Sometimes I think about how women were considered property not even 200 years ago
Sometimes I think about the way that lives in my body
and in the messages I’ve been taught by people older than me
Sometimes I think about how in 1973 women still couldn’t open a credit card
And I think about the way women struggle with money, feel shame about not knowing things about money, as if it could have ever been their faults
I think about how I put menstrual blood on my face and people freak the fuck out
I think about how women in other countries are still property and are forced to drop out of school when they bleed
I think about how I don’t want to stuff myself up with foreign objects, how I don’t want my pussy to not be able to breathe all day in underwear that try to absorb my blood and often fail, and how inadequate I used to feel when my blood soaked through my clothes in public
This entire period, I’ve been free bleeding.
I have super heavy periods, so this isn’t casual – it means that my first entire day was spent not moving from bed at all, soaking into special blankets that surrounded me.
My boyfriend brought me each meal, brought me tea, anything I asked for
I spent the entire day writing, 5x more than usual. It poured out of me.

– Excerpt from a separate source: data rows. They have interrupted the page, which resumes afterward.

First-principles data

Task: estimate the r2SCAN result for BiCs3SbBr9 in P3m1 (remark: doubtful: it includes the strain energy of another functional's geometry).
Answer: mixing energy relative to Cs3Bi2Br9 and Cs3Sb2Br9 in the P-3m1 structure -0.187 meV per atom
At the rev-vdW-DF2//r2SCAN+rVV10 level, the reaction O-H* + EtI → O-C2H5* + HI (EtI = iodoethane) on non-crystalline Al2O3 with 7.2 surface OH groups per square nanometer (1.11 nm² supercell) (remark: not checked against measurements; one patch of a glass that a learned potential made; other bonds change too; the slab has a lower form) shows a ΔEr for forming the adsorbed products from the non-interacting reactants of 0.21 eV, an energy of the separated products relative to the separated reactants of 0.38 eV and a product desorption energy of 0.17 eV.

According to B2GP-PLYP-D3(BJ)//ωB97X-D3(BJ), the gas-phase dissociative ionization e⁻ + AlMe(NEtMe) → Al(NEtMe) + CH3⁺ + 2 e⁻ (remark: not checked against measurements) has a 0 K thermochemical threshold energy of 11.41 eV.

Computed values

According to BEEF-vdW, VSe$_2$ (P6$_3$/mmc) (lattice fixed to that of VS$_2$) (remark: without LO-TO splitting) has an ω$_{max}$(Γ) of 362 cm-1. At the HSE06 level, ScInSe$_2$ (P6$_3$/mmc) (+1% biaxial strain parallel to (0001)) (remark: without LO-TO splitting) shows an ω$_{max}$(Γ) of 295 cm-1. At the PET-OMAD-S (machine-learned potential) level, In2Te (Cmcm) (+2% biaxial strain in the (100) plane) (remark: without LO-TO splitting) shows an ω$_{max}$(Γ) of 114 cm-1. At the PET-OMAD-S (machine-learned potential) level, Pb2GeSi2 (R-3m) (remark: without LO-TO splitting) shows an ω$_{max}$(Γ) of 490 cm-1.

I felt the blood each time it came out of me. I felt it dry on my skin.
I felt it get on my thighs, my butt, while I moved around.
It took some moments to adjust to the feeling of the blood just leaving me, covering me, without anything to control it.
I had the best day.
My body felt supremely relaxed, as if this is all it’s ever wanted forever.
There were no feelings of “oh no, it’s getting where it’s not supposed to,” or “I have to change these underwear/cup/pad” (I haven’t worn tampons in ages) because it was allowed to go everywhere.
I started thinking about choice.
What if blood was not shameful
What if blood was not considered disgusting, or dirty
or an annoyance
What if women’s health was studied, ever
What if women who wanted to go into the world had the option to do so, and women who wanted to stay home could stay home, get paid, and bleed all over whatever they wanted
What if I was able to touch my own blood without getting my accounts banned
How could you think that you would naturally know your own value, when you were not allowed to own a credit card until 1974?
When the man running your country sexually assaults women, when brock turner barely goes to prison, when your right to your own organs is viciously debated?
To claim the value she gives to others daily, often without them realizing it.
To understand that she does not know what she’s worth because all of her ancestors were property
And that she can opt out of that story whenever she chooses.